Brian’s own background is less traumatic, but he still struggled as an adolescent growing up in Co Armagh, retreating to libraries to read books while suffering from lack of an understanding ear, for someone to talk to about his sexuality. Later, at Queen’s University in Belfast reading physics, he was one of the first to come out publicly as gay, helping start up the Gay Liberation Movement and taking on the role of gay rights officer with the students’ union for several years.
“Then we set up Cara (‘friend’ in Irish), which was a forerunner to Cara-Friend and it just operated for a week before it had to be suspended due to high demand,” says Brian, who along with co-founder Doug Sobey is taking part in a post-performance Q&A after Saturday’s performance of Callings at the Lyric Theatre in Belfast. “There were hundreds of calls coming in every hour.”
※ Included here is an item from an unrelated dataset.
We ran B3LYP-D4/C-PCM with 12 explicit outer waters on [GeF4]2− in water (seesaw geometry, singlet state) and found that its mean bond length from Ge to F is 2.075 Å, its number of hydrogen bonds donated to the outer waters is 0.00 and its number of hydrogen bonds accepted from the outer waters is 7.
When the neutral complex [GeF(OH)3(H2O)] in water (singlet, trigonal-bipyramidal structure) is calculated with B3LYP-D4/C-PCM with 12 explicit outer waters, the mean bond length from Ge to F is 1.849 Å, the mean bond length from Ge to hydroxide is 1.790 Å, the mean bond length from Ge to water is 2.015 Å, the number of hydrogen bonds donated to the outer waters is 5 and the number of hydrogen bonds accepted from the outer waters is 5.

The judge considered that if she was homosexual at one stage, she could not be a good parent. Many years later, though, mother and daughter were reunited when the mother became involved in a relationship with another woman and her daughter gave her away at a civil ceremony in Co Down
— Brian Gilmore
Cara-Friend was set up later, in 1974, to provide information, befriending and “sometimes counselling, as well.” “We fought campaigns on different fronts,” Brian adds. “We were dealing with the media, we gave talks to social workers, we wrote to MPs and church leaders, and we later became engaged with talks with the police to try to improve relations.
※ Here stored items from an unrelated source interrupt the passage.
{"formula": "wurtzite GaN with Zn on 16.7% of the cation sites and Zr on 16.7% of the cation sites", "case": "stress-free, one quasi-random Ga32Zn8Zr8N48 cell, uniform polarization reversal through the layered hexagonal structure", "xc": "r²SCAN+rVV10", "average displacement of the anions with respect to the cations [Å]": 1.225, "average dynamical charge per anion along the switching path [e]": -2.98}
{"formula": "the reaction SiClF2* → SiClF* + F* on Si-terminated Mo3Si(110)", "xc": "optB88-vdW//rev-vdW-DF2", "remark": "not checked against measurements", "energy of reaction with all species adsorbed separately [eV]": 0.44}
{"formula": "amorphous In-Ga-Zn oxide (In:Ga:Zn = 2:1:3)", "case": "O atom (bonded to 2 In and 1 Zn; 3.03 Å from the defect) at an O vacancy holding two H (charge +2; as one H on metal and a hydroxyl; the missing O was bonded to 1 In and 2 Zn; nearest metals Zn at 1.9 Å, In at 2.2 Å, Zn at 2.4 Å, In at 3.1 Å and Zn at 3.6 Å)", "xc": "HSE06 on r²SCAN geometries", "remark": "such values missed their lab check; a learned potential made the glass", "nuclear quadrupole coupling constant C_Q of ¹⁷O [MHz]": 6.11}
{"formula": "wurtzite GaN", "sg": "P63mc", "case": "Ti on Ga's site, in its lowest form at each charge", "xc": "HSE06", "remark": "not checked against measurements", "CTL (+1/0) referenced to the valence band edge, cell volume changed hydrostatically by -1.5% [eV]": 2.993, "CTL (+1/0) referenced to the valence band edge, cell volume changed hydrostatically by +1.5% [eV]": 2.927, "(+1/0) charge transition level above the VBM at -2% biaxial strain in the (001) plane [eV]": 2.972, "(+1/0) charge transition level above the VBM at +2% biaxial strain in the (001) plane [eV]": 2.801, "(+1/0) charge transition level above the VBM at -1% strain under uniaxial stress along [100], most favorable defect orientation [eV]": 2.913, "(+1/0) charge transition level above the VBM at +1% strain under uniaxial stress along [100], most favorable defect orientation [eV]": 2.912}
{"formula": "an O vacancy near the interface of HfO2/SiO2 on Si(001)", "case": "0.5 Å into the amorphous SiO2 from interface 2, the first interface of SiO2 with HfO2, at a site bonded to 2 Hf + 1 Si", "xc": "TASK", "remark": "one site in one model; shallow levels aren't counted; the defect moves or rebonds away from this site", "stable charge state at the Si VBM [e]": 2, "q at EF = E_CBM of Si [e]": 0.00}
{"formula": "reaction Al(CH3)3(g) + 1/3 [CuCl]3(g) → Cu(s) + Al(CH3)2Cl(g) + CH3(g)", "xc": "rev-vdW-DF2", "remark": "this method missed its lab check, putting depositions too far uphill", "reaction energy (electronic) [eV]": 0.36, "Gibbs reaction energy at 200 °C, all gases at 1 bar each [eV]": -0.12, "Gibbs reaction energy at 300 °C, all gases at 1 bar each [eV]": -0.21, "Gibbs reaction energy at 400 °C, all gases at 1 bar each [eV]": -0.30}
{"formula": "polar orthorhombic (Pca21) HfO2 with Ti on 6.25% of the cation sites", "case": "(001) film at +1% biaxial strain, one quasi-random Hf30Ti2O64 cell, single domain, axis 1 the long one and 3 along the polarization as counted from fluorite", "xc": "r²SCAN+rVV10", "clamped-ion e33 [C m⁻²]": 0.61, "piezoelectric tensor component e33, internal-displacement contribution [C m⁻²]": -2.69, "clamped-ion elastic stiffness C33 [GPa]": 448}
{"formula": "gaseous In(OAc)3", "case": "name: tris(acetato)indium", "xc": "ωB97M-V//ωB97X-D3(BJ)", "energy change of the cation on relaxation from the neutral geometry (with rearrangement) [eV]": -0.97}
{"formula": "wurtzite GaN with Mg on 12.5% of the cation sites and Ge on 12.5% of the cation sites", "case": "stress-free, one quasi-random Ga36Mg6Ge6N48 cell, single domain", "xc": "LDA", "remark": "the same calculation in r2SCAN+rVV10 missed its lab check", "piezoelectric tensor component d33 [pm/V]": 3.4, "piezoelectric tensor component d31 [pm/V]": -1.7, "piezoelectric tensor component d15 [pm/V]": -3.7, "clamped-film piezoelectric coefficient d33,f along c [pm/V]": 2.49}
{"formula": "gas-phase dissociative electron attachment e⁻ + InMe2(AsH3) → InMe(AsH3) + CH3⁻", "xc": "CCSD(T)//ωB97X-D3(BJ)", "remark": "not checked against measurements", "Eth (thermochemical, 0 K) [eV]": 1.04}
{"formula": "GaN, layered hexagonal, buckling suppressed by constraint, Yb dopant on 33.3% of cation sites", "case": "stress-free, one quasi-random Ga32Yb16N48 cell", "xc": "r²SCAN+rVV10", "remark": "not checked against measurements", "lattice constant a [Å]": 3.515, "lattice parameter c [Å]": 4.711}
{"formula": "gas-phase reaction SrEt2 → SrHEt + C2H4", "xc": "ωB97M(2)//PBE0-D3(BJ)", "remark": "not checked against measurements; the saddle lies below the separated products", "one-step enthalpic barrier at 298 K [kJ/mol]": 80.5}
{"formula": "short-circuited Zr(0001)/wurtzite Al0.67Sc0.33N(0001)/Zr(0001) capacitor", "case": "8 cation planes thick, ordered alloy with zigzag chains of the rarer cation, hcp Zr strained to fit the film, single domain", "xc": "RPBE on r²SCAN+rVV10 geometries", "remark": "the same calculation in HSE06 missed its lab check; an interface reacted; a band edge may be pinned at the Fermi level", "EC − EF at the interface that the polarisation points away from [eV]": 0.24, "n-type SBH (polarization into the interface) [eV]": 0.29, "hole injection barrier at the electrode from which the polarization points away [eV]": 2.65, "hole Schottky barrier height with polarization pointing toward the interface [eV]": 2.60}
{"formula": "surface reaction AlH3(ads) + NiCl2(ads) → AlH3Cl(ads) + NiCl(ads) on Al/Ni-terminated NiAl(110)", "xc": "harmonic transition-state theory on rev-vdW-DF2", "remark": "this method missed its lab check on barriers; the saddle has no imaginary mode on a rigid slab; close to its periodic image, so may depend on the cell's size; the saddle is only one stage's, and another may be higher; DFT didn't follow the whole path", "log10(kf/s⁻¹) at 200 °C, per site at unit coverages": 12.0, "log10(kf/s⁻¹) at 300 °C, per site at unit coverages": 12.2, "log10(kf/s⁻¹) at 400 °C, per site at unit coverages": 12.4, "log10 of the reverse reaction rate per site in s⁻¹ at unit coverages and 300 °C": 8.5}
{"formula": "reactant adduct in the vapor-phase ligand-exchange step Ta(CH3)3Cl2 + Si2H6 → TaH(CH3)3Cl + SiH3SiH2Cl", "case": "singlet", "xc": "ωB97M-V//ωB97X-D3(BJ)", "remark": "not checked against measurements", "H − H(separated reactants) at 298 K [kJ/mol]": -9.4}
{"formula": "the reaction cyclo[CH(O)CHCHCHCHCH]* + O* → cyclo[CCHCHCH(O)CHCH]* + OH* on Mo(110)", "xc": "optB88-vdW//rev-vdW-DF2", "remark": "not checked against measurements", "energy of reaction with all species adsorbed separately [eV]": 1.23}
{"formula": "fluorine substituting for oxygen in amorphous indium zinc oxide with In:Zn = 1:5", "case": "charge +1, as a fluoride ion, with F bonded to Zn at 2.03 Å, In at 2.19 Å, In at 2.48 Å", "xc": "r²SCAN", "remark": "a learned potential made the glass", "highest harmonic vibrational frequency of the defect atoms (host fixed) [1/cm]": 379, "net charge on that F (Bader partitioning) [e]": -0.80}
{"formula": "fragmentation of gaseous CrBr2⁺ to CrBr⁺ and a neutral Br atom", "xc": "ωB97M-V//ωB97X-D3(BJ)", "remark": "not checked against measurements", "dissociation energy (T = 0 K) [eV]": 1.67}
{"formula": "m-HfO2", "case": "Mo replacing Hf (Mo_Hf), charge +2, no free-carrier scattering, 1e20 defects/cm³, averaged over directions", "xc": "r²SCAN + T-matrix and Boltzmann transport", "remark": "this method missed its lab check on dopants that give free carriers; the defect's scattering is probably a little low; the host's anharmonic force constants fit less well than usual", "lattice contribution to the thermal conductivity at 200 K [W/(m·K)]": 17.9, "lattice contribution to the thermal conductivity at 400 K [W/(m·K)]": 8.77, "lattice contribution to the thermal conductivity at 600 K [W/(m·K)]": 6.01}
{"formula": "the reaction SiF2* → SiF* + F* on Si-terminated C49-TiSi2(021) (axes a < c < b)", "xc": "harmonic transition-state theory on optB88-vdW//rev-vdW-DF2", "remark": "the same calculation in rev-vdW-DF2 missed its lab check on barriers", "log10(k1/s⁻¹), forward step, T = 200 °C": 4.0, "log10(k1/s⁻¹), forward step, T = 300 °C": 5.6, "log10(k1/s⁻¹), forward step, T = 400 °C": 6.6, "log10 of the reverse reaction rate per site in s⁻¹ at unit coverages and 300 °C": 5.3, "log10 of the probability of reaction per surface impingement from the gas at 300 °C": 0.0}
{"formula": "Si-I", "case": "substitutional Mg atom (Mg_Si), net spin 2 μB at charge 0 and 1 μB at charge -1", "xc": "DD-r²SCAN", "remark": "the spin is unsure; the carrier changes its orbital on the way; such barriers missed their lab check, and real ones can be far lower", "Marcus barrier for conduction-band electron capture by the 0 charge state [eV]": 0.68, "activation barrier for capture of a hole at charge -1, Marcus model [eV]": 0.23}
{"formula": "Ti(NH3)I on N/Ti-terminated TiN(100)", "xc": "optB88-vdW//rev-vdW-DF2", "remark": "the same calculation in rev-vdW-DF2 missed its lab check", "ΔE_form (ref. Ti(s), HI(g), NH3(g), H2(g)) [eV]": -2.05}
{"formula": "an adlayer of acac on Si-terminated CoSi2(111)", "case": "1.12 nm² cell, acac: acetylacetonate", "xc": "optB88-vdW//rev-vdW-DF2", "remark": "not checked against measurements; the surface itself rearranges; the thin slab's top layer has slid", "average formation energy per adsorbate at a coverage of 4.5 nm⁻², relative to gas-phase CH4, H2O and H2 [eV]": 4.57, "average formation energy per adsorbate at a coverage of 5.4 nm⁻², relative to gas-phase CH4, H2O and H2 [eV]": 4.82}
{"formula": "the gas-phase reaction Ir(allyl)(cod) → Ir(allyl) + cod", "case": "cod: 1,5-cyclooctadiene", "xc": "PBE0-D3(BJ)", "min. d(Ir-C) to the dissociating ligand, reactant structure [Å]": 2.123, "d_max(Ir-C) to the leaving ligand in the reactant [Å]": 2.140, "total Wiberg-Mayer bond order to the leaving ligand": 2.07, "Q_Bader(L), L = leaving ligand, reactant geometry [e]": -0.20, "vertical bond dissociation energy, electronic energy only [kJ/mol]": 554}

“But, as well as all this, there were perhaps 30 or 40 befrienders who were always on the other side of the telephone line, just talking to people – there were 1,000 to 1,500 calls each year from gay men and women who needed to hear a friendly voice. Many of those clients then went on to join us as part of the befriending team.”
Queen’s University was “very supportive” in the early days, he says, providing a building for Cara-Friend to operate from and during the Troubles, “when most students went home at weekends because of the violence and danger”, the students’ union permitted gay discos “that helped improve the social scene”.
But when an invitation went out to London-based theatre company Gay Sweat Shop in 1980 to stage several plays around the Queen’s University area, people came out on to the streets in protest.
“So you see how far we have come - having gay people stage a play in Belfast was once taboo; now we have one that is celebrating our history,” reflects the man who says he never had himself down as an activist or campaigner.
“I never really saw myself in that role at all,” he muses, “but it was necessary. We all had to do it.”